The Marjory Stoneman Douglas High School in Parkland, Florida on April 25, 2018. Courtesy photo

An attorney representing the parents of one of the victims of the Feb. 14 massacre at Marjory Stoneman Douglas High School has responded to a motion to dismiss a complaint against the law enforcement officer on duty during the mass shooting.

Joel Perwin with Joel S. Perwin P.A., Miami. Photo: Melanie Bell/ALM

Miami-based private practitioner Joel S. Perwin filed a motion in Broward Circuit Court on Tuesday in response to opposing counsel’s Aug. 6 motion to dismiss a wrongful death complaint against former Broward Sheriff’s Office deputy Scot Peterson.

Peterson was the assigned school resource officer at Marjory Stoneman Douglas High School during former student Nikolas Cruz’s Valentine’s Day assault on the school. Cruz’s attack left 17 dead and 17 injured.

A wrongful death suit filed in April by Andrew Pollack and Shara Kaplan, the parents of victim Meadow Pollack, named Peterson as a defendant alongside Cruz and others. The complaint alleges that Peterson “breached his duties owed to the teachers and students at Marjory Stoneman Douglas High School” by acting in a cowardly manner and failing to follow pre-established procedure for active shooter situations.

As noted by Perwin, who is serving as counsel to Pollack and Kaplan alongside lead attorney David W. Brill, the motion to dismiss the complaint against Peterson argues in part that he did not have a “duty of care” to the Parkland high school’s faculty or students. It’s a contention that Perwin finds perplexing.

“[Peterson] was the only one who was permitted to carry a gun at the high school,” Perwin told the Daily Business Review. “It was a gun-free zone. His job was to protect the people there, so we are baffled by the contention that he didn’t have any duty to these people.”

Read the plaintiffs’ response to Peterson’s motion to dismiss: 

Perwin said it is the plaintiffs’ position that Peterson was an agent of both the Broward County School Board and the Broward Sheriff’s Office.

“When you sue a government official there are two factors: One, are they entitled to sovereign immunity? And two, is there a question of whether or not they had a duty to the plaintiff who is suing them? There is a doctrine saying you really have to have a special duty to an individual or a group of individuals to satisfy that requirement,” Perwin said.

According to Perwin, Peterson and his counsel are using that rubric to contend that the high school’s staff and students were solely members of the public and thus he did not possess any special duty or specific obligation to keep them safe.
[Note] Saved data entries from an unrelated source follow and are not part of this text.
Relaxed point defects in AgGaO2 (R-3m)

Each is one defect in a periodic cell, named by the atoms that it adds and removes. Nearby atoms may have rearranged, and its site needn't be the most stable one. Unless it was free, the lattice is the bulk crystal's, which may come from another functional.

O in place of one Ag atom (Ag17Ga18O37, charge +1), loosely relaxed in r2SCAN:
72
Lattice="-2.9838 -6.8909 6.2087 -7.4596 -0.8614 -6.2087 0 -8.6136 -6.2087" pbc="T T T"
O -7.457 -9.474 -10.261
Ga -5.997 -10.32 -9.334
Ga -7.464 -7.786 -9.333
O -7.466 -11.227 -8.276
O -5.941 -8.6 -8.272
O -2.966 -8.603 -8.295
O -7.463 -6.037 -8.312
Ag -9.02 -13.871 -6.204
Ag -7.483 -11.216 -6.196
Ag -4.486 -11.182 -6.208
Ag -5.956 -8.602 -6.195
Ag -2.928 -8.599 -6.195
Ag -7.436 -6.003 -6.222
Ag -4.471 -6.003 -6.198
Ag -6.015 -3.351 -6.212
O -8.944 -13.786 -4.113
O -5.983 -13.769 -4.118
O -7.465 -11.192 -4.102
O -4.476 -11.204 -4.105
O -1.5 -11.212 -4.106
O -8.966 -8.607 -4.093
O -5.97 -8.613 -4.105
O -2.992 -8.606 -4.102
O -7.447 -6.022 -4.124
O -4.474 -6.018 -4.103
O -1.506 -6.025 -4.103
O -5.974 -3.447 -4.12
O -2.983 -3.439 -4.109
Ga -7.467 -14.647 -3.09
Ga -8.952 -12.078 -3.101
Ga -2.982 -12.058 -3.093
Ga -5.972 -12.048 -3.095
Ga -7.461 -9.474 -3.093
Ga -4.468 -9.471 -3.101
Ga -1.465 -9.457 -3.127
Ga -8.906 -6.873 -3.131
Ga -5.958 -6.888 -3.094
Ga -2.986 -6.891 -3.084
Ga -7.463 -4.295 -3.097
Ga -4.485 -4.292 -3.101
Ga -1.5 -4.32 -3.093
Ga -2.987 -1.72 -3.088
O -7.457 -12.915 -2.085
O -4.478 -12.928 -2.086
O -8.968 -10.344 -2.098
O -5.971 -10.33 -2.085
O -2.983 -10.336 -2.092
O -4.487 -7.752 -2.082
O -7.465 -7.746 -2.096
O -1.517 -7.74 -2.066
O -8.956 -5.189 -2.092
O -5.973 -5.165 -2.092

But Perwin’s clients claim the defendant was assigned to deal with a discrete “group of people and not the public at large.”

Read the wrongful death suit against Peterson: 

Perwin also argued that under Florida’s “Undertaker Doctrine” — which relates to responsibility by parties who agree to aid others, but instead increase their risk of harm — the charges against Peterson are perfectly sound.

“Even if [the defense] were right in theory and didn’t have anything to do with these individuals, [Peterson] jumped into this situation affirmatively,” Perwin said. ”He’s the one who was responsible for no one going into the building and he called the lockdown after [Cruz] was already in the building. He gave specific instructions: ‘Nobody go in there.’ You certainly can’t say you didn’t have any duty once you did it.”

Peterson’s lawyer, Michael Ross Piper of Fort Lauderdale law firm Johnson, Anselmo, Murdoch, Burke, Piper & Hochman, declined to comment on the plaintiffs’ response to the motion.